Once the attorney has advised the client of his concerns comes the next step – what if the client wants to proceed with the deal anyway?  I’ve found that different lawyers take different positions in this situation, but my position is clear – so long as the client’s position is fully legal and ethical and the client is fully informed, my job is to make the deal happen and protect the client as much as possible.  After all, it’s the client’s ideas, creativity, risk tolerance and ultimately money that have allowed the client to be successful and that are at risk in any business deal – not mine.  Just like the customer is always right, the client is always the one who should make the final decision and bear the final responsibility for a business deal.  My job is to advise, inform, protect and execute.

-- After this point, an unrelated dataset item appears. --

with 2 Br on its Co atom and 2 Cl fewer] → [the surface without its Co atom and 2 Cl] + CoBr₂", "eV": {"r²SCAN+rVV10": 2.83, "HSE06-D3(BJ)": 3.06, "rev-vdW-DF2": 2.15, "RPBE": 0.74, "ωB97M-V": 3.07}, "agreement": "The 4 methods with dispersion agree on the sign, and span 0.92 eV, or 33% of r²SCAN+rVV10's value. RPBE, without dispersion, has the same sign as r²SCAN+rVV10."}, {"quantity": "energy for the atom to leave as its plain halide", "definition": "[the starting surface] → [the surface without its Co atom and 2 Cl] + CoCl₂", "eV": {"r²SCAN+rVV10": 2.85, "HSE06-D3(BJ)": 3.03, "rev-vdW-DF2": 2.12, "RPBE": 0.88, "ωB97M-V": 3.11}, "agreement": "The 4 methods with dispersion agree on the sign, and span 0.99 eV, or 35% of r²SCAN+rVV10's value. RPBE, without dispersion, has the same sign as r²SCAN+rVV10."}, {"quantity": "energy of the whole removal from this site", "definition": "[the starting surface] + 2 HBr → [the surface without its Co atom and 2 Cl] + CoBr₂ + 2 HCl", "eV": {"r²SCAN+rVV10": 2.58, "HSE06-D3(BJ)": 2.73, "rev-vdW-DF2": 1.85, "RPBE": 0.59, "ωB97M-V": 2.85}, "agreement": "The 4 methods with dispersion agree on the sign, and span 1.00 eV, or 39% of r²SCAN+rVV10's value. RPBE, without dispersion, has the same sign as r²SCAN+rVV10."}, {"quantity": "energy of the whole removal from the bulk crystal", "definition": "[one Co atom's share of the bulk crystal] + 2 HBr → CoBr₂ + 2 HCl", "eV": {"r²SCAN+rVV10": 2.03, "HSE06-D3(BJ)": 2.06, "rev-vdW-DF2": 1.62, "RPBE": 0.48, "ωB97M-V": 2.12}, "agreement": "The 4 methods with dispersion agree on the sign, and span 0.50 eV, or 25% of r²SCAN+rVV10's value. RPBE, without dispersion, has the same sign as r²SCAN+rVV10."}], "notes": ["HSE06-D3(BJ)'s values are less sure, since the program warned of the starting surface, the surface with 1 Br on its Co atom and 1 Cl fewer, the surface with 2 Br on its Co atom and 2 Cl fewer and the surface without its Co atom and 2 Cl (dispersion reference change).", "D3's coefficients for Co switch near these structures, by a step of about 0.05 eV for each such atom, so HSE06-D3(BJ)'s values, and any that build on them, are less sure."], "states": {"about": "All of these are r²SCAN+rVV10's, unless a key names another method. An atom's number is its place in the cell, and a bonded neighbour is any atom within about 1.3 times the sum of the covalent radii. Atoms' moments are Hirshfeld's. A slab's gap and edges are those of the whole thin slab at its k-points, surface states and underside included, so they aren't the material's own. Where a molecule has no bound empty level, its LUMO is a state of its box. The dipole is the whole cell's, and is positive where its positive end is on top. Numbers differ from state to state. Positions are those of the reacting atom, its ligands and their bonded neighbours, or of the atoms around a vacancy, with the vacuum along +z.", "each": [{"state": "the starting surface", "formula": "Co₂₄Cl₄₈", "bonded_neighbours_Å": {"Co15": "Cl63 2.32, Cl62 2.32, Cl44 2.35, Cl60 2.49, Cl45 2.49"}, "bonds_that_tie_it_to_the_surface_Å": {"Co15": [2.32, 2.32, 2.35, 2.49, 2.49]}, "bader_charges_e": {"Co15": 1.21}, "moments_muB": {"cell": 72.0, "Co15": 2.64, "sizes on the other Co": "2.62 to 2.64"}, "gap_eV": {"r²SCAN+rVV10": 1.56, "HSE06-D3(BJ)": 3.9}, "band_edges_from_the_vacuum_eV": {"r²SCAN+rVV10": {"highest_filled": -6.66, "lowest_empty": -5.1}, "HSE06-D3(BJ)": {"highest_filled": -7.62, "lowest_empty": -3.72}}, "dipole_e_Å": 0.01, "positions_Å": "Co15 14.56 9.95 13.64; Cl44 14.70 9.74 11.30; Cl45 14.06 7.51 13.74; Cl60 17.00 9.46 13.74; Cl62 15.25 12.11 14.14; Cl63 12.31 10.15 14.15"}, {"state": "the surface with 1 Br on its Co atom and 1 Cl fewer", "formula": "Co₂₄BrCl₄₇", "other_starts_relaxed_by_dft_lie_higher_by_eV": [0.0, 0.01], "bonded_neighbours_Å": {"Co15": "Cl62 2.32, Cl44 2.35, Cl60 2.46, Cl45 2.52, Br72 2.45"}, "bonds_that_tie_it_to_the_surface_Å": {"Co15": [2.32, 2.35, 2.46, 2.52]}, "ligands'_bonds_to_metal_atoms_Å": ["Br: Br72–Co15 2.45, Br72–Co17 2.45"], "rise_from_its_starting_place_Å": 0.01, "bader_charges_e": {"Co15": 1.18, "Br72": -0.52}, "moments_muB": {"cell": 72.0, "Co15": 2.63, "Br72": 0.2, "sizes on the other Co": "2.62 to 2.64"}, "gap_eV": {"r²SCAN+rVV10": 1.54, "HSE06-D3(BJ)": 3.79}, "dipole_e_Å": 0.01}, {"state": "the surface with 2 Br on its Co atom and 2 Cl fewer", "formula": "Co₂₄Br₂Cl₄₆", "other_starts_relaxed_by_dft_lie_higher_by_eV": [0.0, 0.0, 0.0], "bonded_neighbours_Å": {"Co15": "Cl61 2.31, Cl44 2.35, Cl45 2.52, Br72 2.45, Br71 2.60"}, "bonds_that_tie_it_to_the_surface_Å": {"Co15": [2.31, 2.35, 2.52]}, "ligands'_bonds_to_metal_atoms_Å": ["Br: Br71–Co10 2.61, Br71–Co15 2.60, Br71–Co24 2.58", "Br: Br72–Co10 2.45, Br72–Co15 2.45"], "rise_from_its_starting_place_Å": 0.03, "bader_charges_e": {"Co15": 1.15, "Br71": -0.54, "Br72": -0.52, "sum over the ligands": -1.06}, "moments_muB": {"cell": 72.0, "Co15": 2.62, "Br71": 0.2, "Br72": 0.2, "sizes on the other Co": "2.62 to 2.64"}, "gap_eV": {"r²SCAN+rVV10": 1.52, "HSE06-D3(BJ)": 3.72}, "band_edges_from_the_vacuum_eV": {"r²SCAN+rVV10": {"highest_filled": -6.62, "lowest_empty": -5.1}, "HSE06-D3(BJ)": {"highest_filled": -7.46, "lowest_empty": -3.74}}, "dipole_e_Å": 0.01, "positions_Å": "Co10 17.55 11.93 13.68; Co15 14.53 9.94 13.67; Co24 17.11 9.30 11.34; Cl44 14.70 9.72 11.34; Cl45 14.03 7.47 13.74; Cl61 12.28 10.11 14.17; Br71 17.05 9.38 13.93; Br72 15.18 12.23 14.23"}, {"state": "HBr", "formula": "HBr", "bonded_neighbours_Å": {"H1": "Br2 1.42"}, "bader_charges_e": {"H1": 0.13, "Br2": -0.13}}, {"state": "HCl", "formula": "HCl", "bonded_neighbours_Å": {"H1": "Cl2 1.28"}, "bader_charges_e": {"H1": 0.29, "Cl2": -0.29}}, {"state": "the surface without its Co atom and 2 Cl", "formula": "Co₂₃Cl₄₆", "other_starts_relaxed_by_dft_lie_higher_by_eV": [0.93], "bonded_neighbours_Å": {"Cl43": "Co7 2.34, Co23 2.34", "Cl59": "Co10 2.22, Co23 2.44", "Cl60": "Co16 2.22, Co7 2.44", "Co23": "Cl43 2.34, Cl53 2.43, Cl59 2.44, Cl56 2.50, Cl50 2.50, Cl48 2.52", "Co7": "Cl43 2.34, Cl53 2.43, Cl60 2.44, Cl45 2.50, Cl32 2.51, Cl30 2.52", "Co10": "Cl59 2.22, Cl58 2.27, Cl57 2.29, Cl56 2.29", "Co16": "Cl60 2.22, Cl61 2.27, Cl47 2.29, Cl45 2.29"}, "moments_muB": {"cell": 69.0, "sizes on the other Co": "2.60 to 2.64"}, "gap_eV": {"r²SCAN+rVV10": 1.39, "HSE06-D3(BJ)": 3.7}, "dipole_e_Å": 0.09, "positions_Å": "Co7 14.15 7.48 11.44; Co10 18.08 11.65 13.58; Co16 11.62 7.37 13.58; Co23 16.99 9.37 11.44; Cl43 14.69 9.75 11.33; Cl59 17.01 9.72 13.85; Cl60 13.81 7.60 13.85"}, {"state": "CoBr₂", "formula": "CoBr₂", "bonded_neighbours_Å": {"Co1": "Br3 2.20, Br2 2.20"}, "bader_charges_e": {"Co1": 0.94, "Br2": -0.47, "Br3": -0.47}, "moments_muB": {"molecule": 3.0, "Co1": 2.56, "Br2": 0.22, "Br3": 0.22}, "homo_lumo_gap_eV": {"r²SCAN+rVV10": 1.88, "HSE06-D3(BJ)": 4.05}, "positions_Å": "Co1 8.00 8.03 8.02; Br2 9.59 9.17 7.03; Br3 6.41 6.90 9.03"}, {"state": "CoCl₂", "formula": "CoCl₂", "bonded_neighbours_Å": {"Co1": "Cl2 2.06, Cl3 2.06"}, "bader_charges_e": {"Co1": 1.06, "Cl3": -0.53}, "moments_muB": {"molecule": 3.0, "Co1": 2.58, "Cl2": 0.21, "Cl3": 0.21}}]}, "run_times": ["r²SCAN+rVV10 relaxation in our DFT code, with the learned potential PET-MAD choosing the steps, 12 runs (69 to 72 atoms): 333 to 1,168 s each on 16 vCPUs (AMD EPYC, Intel Xeon).", "r²SCAN+rVV10 single point in our DFT code, with a search for lower electronic states, 12 runs (69 to 72 atoms): 234 to 1,488 s each on 16 vCPUs (AMD EPYC, Intel Xeon).", "search for low forms with the learned potential PET-MAD and D3(BJ), 7 runs (69 to 72 atoms): 336 to 1,533 s each on 16 vCPUs (AMD EPYC, Intel Xeon).", "search for low forms with the learned potential PET-MAD and D3(BJ) (72 atoms): 906 s on 32 vCPUs (Intel Xeon).", "rev-vdW-DF2 single point in our DFT code, with a search for lower electronic states, 5 runs (69 to 72 atoms): 100 to 224 s each on 16 vCPUs (AMD EPYC, Intel Xeon).", "RPBE single point in our DFT code, with a search for lower electronic states, 5 runs (69 to 72 atoms): 73 to 259 s each on 16 vCPUs (AMD EPYC).", "HSE06-D3(BJ) single point in our DFT code, with a search for lower electronic states, 2 runs (69 to 72 atoms): 38 to 58 s each on one H100.", "ωB97M-V single point in our DFT code, with a search for lower electronic states, 3 runs (69 to 72 atoms): 124 to 126 s each on one H200.", "anneals by molecular dynamics, and relaxations with a learned potential, and not DFT, 4 runs (69 to 72 atoms): 95 to 117 s each on one shared H100.", "HSE06-D3(BJ) single point in our DFT code, with a search for lower electronic states, 2 runs (72 atoms): 2,455 to 3,675 s each on 16 vCPUs (Intel Xeon).", "ωB97M-V single point in our DFT code, with a search for lower electronic states, 2 runs (72 atoms): 7,254 to 11,623 s each on 16 vCPUs (Intel Xeon).", "search for a molecule's low forms with the learned potential OrbMol-v2, 4 runs (2 to 3 atoms): 9 to 16 s each on 8 vCPUs (AMD EPYC, Intel Xeon).", "r²SCAN+rVV10 relaxation of a molecule in our DFT code, with the learned potential OrbMol-v2 choosing the steps, 4 runs (2 to 3 atoms): 13 to 90 s each on 16 vCPUs (AMD EPYC).", "r²SCAN+rVV10 single point of a molecule in our DFT code, with a search for lower electronic states, 3 runs (2 to 3 atoms): 36 to 79 s each on 8 vCPUs (AMD EPYC).", "rev-vdW-DF2 single point of a molecule in our DFT code, with a search for lower electronic states, 3 runs (2 to 3 atoms): 19 to 40 s each on 8 vCPUs (AMD EPYC).", "RPBE single point of a molecule in our DFT code, with a search for lower electronic states, 3 runs (2 to 3 atoms): 9 to 25 s each on 8 vCPUs (AMD EPYC).", "HSE06-D3(BJ) single point of a molecule in our DFT code, with a search for lower electronic states, 2 runs (2 atoms): 17 to 21 s each on 8 vCPUs (AMD EPYC).", "ωB97M-V single point of a molecule in our DFT code, with a search for lower electronic states, 2 runs (2 atoms): 59 to 60 s each on 8 vCPUs (AMD EPYC).", "r²SCAN+rVV10 single point of a molecule in our DFT code, with a search for lower electronic states (3 atoms): 57 s on 16 vCPUs (AMD EPYC).", "rev-vdW-DF2 single point of a molecule in our DFT code, with a search for lower electronic states (3 atoms): 21 s on 16 vCPUs (AMD EPYC).", "RPBE single point of a molecule in our DFT code, with a search for lower electronic states (3 atoms): 17 s on 16 vCPUs (AMD EPYC).", "HSE06-D3(BJ) single point of a molecule in our DFT code, with a search for lower electronic states, 2 runs (3 atoms): 17 to 25 s each on one H200.", "ωB97M-V single point of a molecule in our DFT code, with a search for lower electronic states, 2 runs (3 atoms): 26 to 27 s each on one H200.", "HSE06-D3(BJ) single point in our DFT code, with a search for lower electronic states (69 atoms): 52 s on one H200.", "r²SCAN+rVV10 single point of the bulk crystal in our DFT code, with a search for lower electronic states (3 atoms): 8 s on 16 vCPUs (AMD EPYC).", "rev-vdW-DF2 single point of the bulk crystal in our DFT code, with a search for lower electronic states (3 atoms): 6 s on 16 vCPUs (AMD EPYC).", "RPBE single point of the bulk crystal in our DFT code, with a search for lower electronic states (3 atoms): 6 s on 16 vCPUs (AMD EPYC).", "HSE06-D3(BJ) single point of the bulk crystal in our DFT code, with a search for lower electronic states (3 atoms): 100 s on 16 vCPUs (AMD EPYC).", "ωB97M-V single point of the bulk crystal in our DFT code, with a search for lower electronic states (3 atoms): 30 s on one H200."]}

Finance, Strategic Planning and the Practice of Law

As I spent most of my day today developing our law firm’s budget for the upcoming year – something I’ve now done 13 times – I thought, every business lawyer should go through this process at least once. And as we budgeted for items reflected in our firm’s strategic plan, I thought – every business lawyer should go through that process too. Finally, as we discussed overall firm management issues, I thought – every business lawyer should have the opportunity (and the responsibility) to be involved in and accountable for the management of a business.

Perhaps you’re thinking that I mean preparing a budget, participating in strategic planning and being involved in management would be beneficial to lawyers in better understanding their own firms – and of course they would – but actually, the reason I think all business lawyers should participate in these processes is to better understand their clients and their clients’ businesses.

All of our corporate clients must think strategically, operate on a budget, and confront management issues on a daily basis. Furthermore, those that have the deepest and most valuable relationships with their business lawyers directly involve those lawyers in these matters – treating them not as mere legal consultants, but as trusted business advisors and confidantes. How can a lawyer fulfill that role and justify that trust if he or she has never actually dealt with these issues in a real life situation? – where they not only have to makes these decisions, but also communicate them to their colleagues, persuade others to buy into them, execute them, and ultimately be accountable for the results – including business, financial and human consequences. That’s the experience I want my lawyer to have. That’s the experience I’m glad I have when advising clients.